**ACTIVITY:** Start with the first line of the records below. Output each line exactly, ending with the one that contains "Ti5Pt3 (space group".
══ TASK INPUTS
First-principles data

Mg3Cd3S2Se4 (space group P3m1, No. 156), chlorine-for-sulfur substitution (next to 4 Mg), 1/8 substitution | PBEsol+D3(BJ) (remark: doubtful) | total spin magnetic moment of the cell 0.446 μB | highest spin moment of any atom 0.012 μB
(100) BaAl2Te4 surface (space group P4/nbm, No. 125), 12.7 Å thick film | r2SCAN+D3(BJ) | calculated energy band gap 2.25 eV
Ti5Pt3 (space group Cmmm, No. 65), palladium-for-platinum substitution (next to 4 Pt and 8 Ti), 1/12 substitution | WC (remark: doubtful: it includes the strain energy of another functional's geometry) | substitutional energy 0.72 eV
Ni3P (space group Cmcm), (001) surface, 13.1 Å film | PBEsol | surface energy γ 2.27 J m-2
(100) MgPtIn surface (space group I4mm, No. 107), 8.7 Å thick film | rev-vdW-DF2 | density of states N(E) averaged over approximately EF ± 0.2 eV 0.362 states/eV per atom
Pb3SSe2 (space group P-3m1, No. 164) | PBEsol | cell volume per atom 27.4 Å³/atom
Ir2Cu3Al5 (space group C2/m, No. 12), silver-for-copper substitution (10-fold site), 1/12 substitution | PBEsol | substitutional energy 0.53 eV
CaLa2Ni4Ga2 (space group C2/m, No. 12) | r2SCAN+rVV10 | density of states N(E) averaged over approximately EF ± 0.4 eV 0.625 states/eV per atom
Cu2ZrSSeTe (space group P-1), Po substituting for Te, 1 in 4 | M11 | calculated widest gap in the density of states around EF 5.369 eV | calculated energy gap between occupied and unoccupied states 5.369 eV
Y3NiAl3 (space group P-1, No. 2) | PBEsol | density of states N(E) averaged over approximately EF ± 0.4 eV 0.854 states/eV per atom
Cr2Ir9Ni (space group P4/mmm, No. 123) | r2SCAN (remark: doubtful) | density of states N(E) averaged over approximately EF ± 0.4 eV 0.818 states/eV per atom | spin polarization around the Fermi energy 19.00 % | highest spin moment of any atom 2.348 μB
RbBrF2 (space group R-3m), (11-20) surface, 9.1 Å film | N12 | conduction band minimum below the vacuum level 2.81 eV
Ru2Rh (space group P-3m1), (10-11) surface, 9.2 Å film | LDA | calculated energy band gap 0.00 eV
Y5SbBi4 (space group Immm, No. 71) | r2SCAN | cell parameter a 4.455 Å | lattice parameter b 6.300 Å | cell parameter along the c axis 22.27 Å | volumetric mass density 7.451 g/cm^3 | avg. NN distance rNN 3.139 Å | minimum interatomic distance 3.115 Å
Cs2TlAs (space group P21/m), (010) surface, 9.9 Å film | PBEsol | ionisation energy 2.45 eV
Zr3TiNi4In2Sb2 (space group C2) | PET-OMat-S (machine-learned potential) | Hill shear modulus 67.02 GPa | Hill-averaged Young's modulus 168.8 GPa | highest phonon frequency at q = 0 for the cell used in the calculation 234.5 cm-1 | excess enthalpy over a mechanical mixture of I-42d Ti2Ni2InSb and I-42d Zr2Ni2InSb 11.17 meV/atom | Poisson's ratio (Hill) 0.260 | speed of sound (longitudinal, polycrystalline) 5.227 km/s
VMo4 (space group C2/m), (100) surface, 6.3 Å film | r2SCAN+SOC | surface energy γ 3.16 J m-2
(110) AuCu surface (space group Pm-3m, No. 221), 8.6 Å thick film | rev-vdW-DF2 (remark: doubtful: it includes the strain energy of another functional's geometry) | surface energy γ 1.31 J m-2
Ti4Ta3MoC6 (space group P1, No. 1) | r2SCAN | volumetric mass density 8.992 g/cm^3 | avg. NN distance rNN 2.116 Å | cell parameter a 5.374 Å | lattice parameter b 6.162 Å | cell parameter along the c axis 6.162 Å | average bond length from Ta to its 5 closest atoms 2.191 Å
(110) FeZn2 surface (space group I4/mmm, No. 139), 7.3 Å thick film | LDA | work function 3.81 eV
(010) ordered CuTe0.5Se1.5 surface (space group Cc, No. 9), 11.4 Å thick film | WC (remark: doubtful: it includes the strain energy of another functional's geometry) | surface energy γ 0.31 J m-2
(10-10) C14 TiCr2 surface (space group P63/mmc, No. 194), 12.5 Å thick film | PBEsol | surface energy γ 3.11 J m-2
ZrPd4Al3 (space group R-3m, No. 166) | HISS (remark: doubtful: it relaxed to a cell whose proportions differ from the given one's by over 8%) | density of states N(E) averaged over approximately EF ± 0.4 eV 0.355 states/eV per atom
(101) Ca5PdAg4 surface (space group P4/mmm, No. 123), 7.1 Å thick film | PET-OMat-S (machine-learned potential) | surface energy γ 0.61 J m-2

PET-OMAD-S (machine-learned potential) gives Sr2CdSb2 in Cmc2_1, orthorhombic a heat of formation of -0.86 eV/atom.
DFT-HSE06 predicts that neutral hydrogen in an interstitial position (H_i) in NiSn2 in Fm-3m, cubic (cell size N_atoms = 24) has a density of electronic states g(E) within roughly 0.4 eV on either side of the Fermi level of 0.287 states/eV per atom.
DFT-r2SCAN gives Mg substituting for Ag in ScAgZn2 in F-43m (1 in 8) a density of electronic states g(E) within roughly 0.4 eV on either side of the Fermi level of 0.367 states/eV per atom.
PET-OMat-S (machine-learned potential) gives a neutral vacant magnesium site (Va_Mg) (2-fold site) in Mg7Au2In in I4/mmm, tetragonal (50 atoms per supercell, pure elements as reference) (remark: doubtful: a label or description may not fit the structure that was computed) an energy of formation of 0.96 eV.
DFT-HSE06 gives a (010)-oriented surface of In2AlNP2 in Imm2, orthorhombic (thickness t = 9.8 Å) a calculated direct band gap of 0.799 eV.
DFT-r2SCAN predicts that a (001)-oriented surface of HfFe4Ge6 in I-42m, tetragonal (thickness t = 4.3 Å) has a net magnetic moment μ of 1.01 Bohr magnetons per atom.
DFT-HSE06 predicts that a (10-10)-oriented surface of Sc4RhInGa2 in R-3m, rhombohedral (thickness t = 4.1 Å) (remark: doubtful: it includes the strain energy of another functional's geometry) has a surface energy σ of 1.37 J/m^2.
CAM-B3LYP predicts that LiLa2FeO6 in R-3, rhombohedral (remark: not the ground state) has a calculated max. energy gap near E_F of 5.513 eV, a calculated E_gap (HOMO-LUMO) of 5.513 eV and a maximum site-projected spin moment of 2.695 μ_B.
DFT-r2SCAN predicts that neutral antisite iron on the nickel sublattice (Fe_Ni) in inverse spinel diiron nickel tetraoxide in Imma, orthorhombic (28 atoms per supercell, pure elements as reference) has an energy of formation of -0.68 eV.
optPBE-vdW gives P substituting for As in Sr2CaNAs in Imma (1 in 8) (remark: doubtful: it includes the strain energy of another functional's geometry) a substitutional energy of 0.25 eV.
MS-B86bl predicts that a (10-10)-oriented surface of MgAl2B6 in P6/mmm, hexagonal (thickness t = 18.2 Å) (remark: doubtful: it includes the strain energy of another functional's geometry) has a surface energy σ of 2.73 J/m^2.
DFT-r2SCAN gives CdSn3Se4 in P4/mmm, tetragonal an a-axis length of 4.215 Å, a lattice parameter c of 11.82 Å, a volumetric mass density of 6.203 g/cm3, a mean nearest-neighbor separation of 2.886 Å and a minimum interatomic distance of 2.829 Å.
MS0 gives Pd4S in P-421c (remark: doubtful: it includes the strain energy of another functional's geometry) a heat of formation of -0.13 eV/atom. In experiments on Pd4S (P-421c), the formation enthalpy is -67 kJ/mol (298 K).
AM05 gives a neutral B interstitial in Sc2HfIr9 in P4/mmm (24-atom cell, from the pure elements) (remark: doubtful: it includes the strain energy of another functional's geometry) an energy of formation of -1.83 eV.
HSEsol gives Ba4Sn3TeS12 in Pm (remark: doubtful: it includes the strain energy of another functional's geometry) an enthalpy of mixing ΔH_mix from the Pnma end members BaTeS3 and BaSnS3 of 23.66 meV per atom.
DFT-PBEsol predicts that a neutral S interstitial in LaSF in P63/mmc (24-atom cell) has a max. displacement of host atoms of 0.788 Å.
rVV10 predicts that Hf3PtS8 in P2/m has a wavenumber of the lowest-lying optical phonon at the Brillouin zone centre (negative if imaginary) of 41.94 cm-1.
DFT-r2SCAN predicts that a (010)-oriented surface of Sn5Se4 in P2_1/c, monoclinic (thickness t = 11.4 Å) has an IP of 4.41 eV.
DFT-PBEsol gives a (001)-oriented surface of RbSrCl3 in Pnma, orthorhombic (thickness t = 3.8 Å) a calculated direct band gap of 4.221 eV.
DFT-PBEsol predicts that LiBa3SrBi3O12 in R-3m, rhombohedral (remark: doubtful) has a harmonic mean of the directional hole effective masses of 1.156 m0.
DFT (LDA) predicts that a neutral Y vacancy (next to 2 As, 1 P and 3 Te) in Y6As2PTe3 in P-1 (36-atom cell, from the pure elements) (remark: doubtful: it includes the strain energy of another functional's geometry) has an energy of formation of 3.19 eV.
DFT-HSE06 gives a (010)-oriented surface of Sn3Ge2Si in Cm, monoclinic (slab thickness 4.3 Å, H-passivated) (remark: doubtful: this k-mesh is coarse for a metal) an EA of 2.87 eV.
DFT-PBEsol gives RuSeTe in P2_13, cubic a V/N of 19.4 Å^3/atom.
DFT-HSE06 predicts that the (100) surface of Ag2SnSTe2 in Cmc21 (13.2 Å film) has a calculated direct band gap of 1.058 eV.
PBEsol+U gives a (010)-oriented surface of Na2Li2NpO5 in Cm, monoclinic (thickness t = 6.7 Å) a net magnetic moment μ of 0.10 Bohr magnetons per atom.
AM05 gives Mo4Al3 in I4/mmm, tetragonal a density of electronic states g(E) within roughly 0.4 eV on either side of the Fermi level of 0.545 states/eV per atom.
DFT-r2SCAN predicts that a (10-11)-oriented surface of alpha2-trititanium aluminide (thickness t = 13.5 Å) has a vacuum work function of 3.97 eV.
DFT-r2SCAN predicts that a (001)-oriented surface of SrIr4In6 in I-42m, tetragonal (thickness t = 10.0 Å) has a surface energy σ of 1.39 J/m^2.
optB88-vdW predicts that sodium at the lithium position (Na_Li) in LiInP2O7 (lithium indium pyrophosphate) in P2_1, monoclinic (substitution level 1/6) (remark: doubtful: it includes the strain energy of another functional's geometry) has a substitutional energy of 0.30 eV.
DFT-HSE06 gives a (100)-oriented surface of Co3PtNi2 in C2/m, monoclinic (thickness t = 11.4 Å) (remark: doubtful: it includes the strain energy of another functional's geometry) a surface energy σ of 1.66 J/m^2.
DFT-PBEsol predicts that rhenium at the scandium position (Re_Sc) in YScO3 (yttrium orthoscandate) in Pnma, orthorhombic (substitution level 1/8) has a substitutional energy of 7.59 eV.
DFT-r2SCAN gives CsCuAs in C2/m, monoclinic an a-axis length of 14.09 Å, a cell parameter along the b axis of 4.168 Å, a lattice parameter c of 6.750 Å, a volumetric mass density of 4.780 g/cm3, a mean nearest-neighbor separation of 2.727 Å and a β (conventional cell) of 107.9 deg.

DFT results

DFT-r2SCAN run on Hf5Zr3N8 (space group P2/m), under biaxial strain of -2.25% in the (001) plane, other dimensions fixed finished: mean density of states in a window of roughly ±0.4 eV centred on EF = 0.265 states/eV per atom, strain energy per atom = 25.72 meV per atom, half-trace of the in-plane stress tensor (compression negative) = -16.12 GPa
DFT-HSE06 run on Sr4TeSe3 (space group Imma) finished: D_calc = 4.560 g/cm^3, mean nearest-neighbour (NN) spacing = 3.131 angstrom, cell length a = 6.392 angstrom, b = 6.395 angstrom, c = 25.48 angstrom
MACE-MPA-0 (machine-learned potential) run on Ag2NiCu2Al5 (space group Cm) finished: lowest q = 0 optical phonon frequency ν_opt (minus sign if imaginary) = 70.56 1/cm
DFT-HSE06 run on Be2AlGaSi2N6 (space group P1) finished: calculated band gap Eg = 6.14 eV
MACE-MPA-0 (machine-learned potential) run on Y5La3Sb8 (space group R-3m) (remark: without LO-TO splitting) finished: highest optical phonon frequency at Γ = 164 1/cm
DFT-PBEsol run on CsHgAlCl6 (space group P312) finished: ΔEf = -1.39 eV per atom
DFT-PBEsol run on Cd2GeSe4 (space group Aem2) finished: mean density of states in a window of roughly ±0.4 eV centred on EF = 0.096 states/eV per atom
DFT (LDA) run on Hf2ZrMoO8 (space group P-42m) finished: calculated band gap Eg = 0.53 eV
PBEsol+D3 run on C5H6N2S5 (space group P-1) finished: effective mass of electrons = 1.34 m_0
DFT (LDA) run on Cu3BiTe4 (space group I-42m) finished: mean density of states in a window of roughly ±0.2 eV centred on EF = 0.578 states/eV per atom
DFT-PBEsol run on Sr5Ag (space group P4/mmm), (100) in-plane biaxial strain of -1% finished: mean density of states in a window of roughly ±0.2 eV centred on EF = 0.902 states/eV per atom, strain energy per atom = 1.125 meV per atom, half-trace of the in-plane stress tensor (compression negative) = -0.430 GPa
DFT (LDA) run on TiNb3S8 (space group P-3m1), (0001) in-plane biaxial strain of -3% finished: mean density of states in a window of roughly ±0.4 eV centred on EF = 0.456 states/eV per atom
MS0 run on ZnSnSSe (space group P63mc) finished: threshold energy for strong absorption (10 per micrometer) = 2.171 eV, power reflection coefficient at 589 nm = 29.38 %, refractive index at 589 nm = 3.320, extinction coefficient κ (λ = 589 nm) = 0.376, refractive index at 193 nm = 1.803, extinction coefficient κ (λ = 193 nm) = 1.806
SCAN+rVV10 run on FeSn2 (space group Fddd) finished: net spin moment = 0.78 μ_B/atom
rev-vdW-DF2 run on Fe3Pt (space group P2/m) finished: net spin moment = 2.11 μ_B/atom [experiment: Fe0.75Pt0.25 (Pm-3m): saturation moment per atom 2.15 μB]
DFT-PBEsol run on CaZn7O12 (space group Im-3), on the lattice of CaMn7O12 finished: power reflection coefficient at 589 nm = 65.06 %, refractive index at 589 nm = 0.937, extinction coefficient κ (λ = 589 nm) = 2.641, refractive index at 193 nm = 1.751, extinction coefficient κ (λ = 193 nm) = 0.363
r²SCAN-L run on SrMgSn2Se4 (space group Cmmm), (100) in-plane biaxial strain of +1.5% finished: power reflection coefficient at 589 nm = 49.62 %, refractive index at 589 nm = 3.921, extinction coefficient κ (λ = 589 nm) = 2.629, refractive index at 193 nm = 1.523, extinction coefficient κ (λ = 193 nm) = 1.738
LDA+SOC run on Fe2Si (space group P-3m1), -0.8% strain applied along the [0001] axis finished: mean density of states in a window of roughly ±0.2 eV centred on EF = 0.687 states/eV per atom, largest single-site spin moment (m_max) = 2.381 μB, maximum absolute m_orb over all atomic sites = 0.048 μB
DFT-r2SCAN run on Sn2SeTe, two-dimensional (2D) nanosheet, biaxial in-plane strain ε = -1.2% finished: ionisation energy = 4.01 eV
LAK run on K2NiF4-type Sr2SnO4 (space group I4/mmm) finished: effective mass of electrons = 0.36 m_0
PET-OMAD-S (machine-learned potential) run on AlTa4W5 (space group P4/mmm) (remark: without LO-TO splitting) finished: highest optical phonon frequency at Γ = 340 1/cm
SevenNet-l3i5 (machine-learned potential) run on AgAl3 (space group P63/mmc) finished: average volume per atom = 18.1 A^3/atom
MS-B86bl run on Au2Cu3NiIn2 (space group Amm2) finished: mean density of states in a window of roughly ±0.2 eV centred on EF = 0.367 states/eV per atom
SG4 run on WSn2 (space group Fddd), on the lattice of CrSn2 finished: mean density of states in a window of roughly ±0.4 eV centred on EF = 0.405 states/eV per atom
════
**COMPLETED EXERCISE:**
First-principles data

Mg3Cd3S2Se4 (space group P3m1, No. 156), chlorine-for-sulfur substitution (next to 4 Mg), 1/8 substitution | PBEsol+D3(BJ) (remark: doubtful) | total spin magnetic moment of the cell 0.446 μB | highest spin moment of any atom 0.012 μB
(100) BaAl2Te4 surface (space group P4/nbm, No. 125), 12.7 Å thick film | r2SCAN+D3(BJ) | calculated energy band gap 2.25 eV
Ti5Pt3 (space group Cmmm, No. 65), palladium-for-platinum substitution (next to 4 Pt and 8 Ti), 1/12 substitution | WC (remark: doubtful: it includes the strain energy of another functional's geometry) | substitutional energy 0.72 eV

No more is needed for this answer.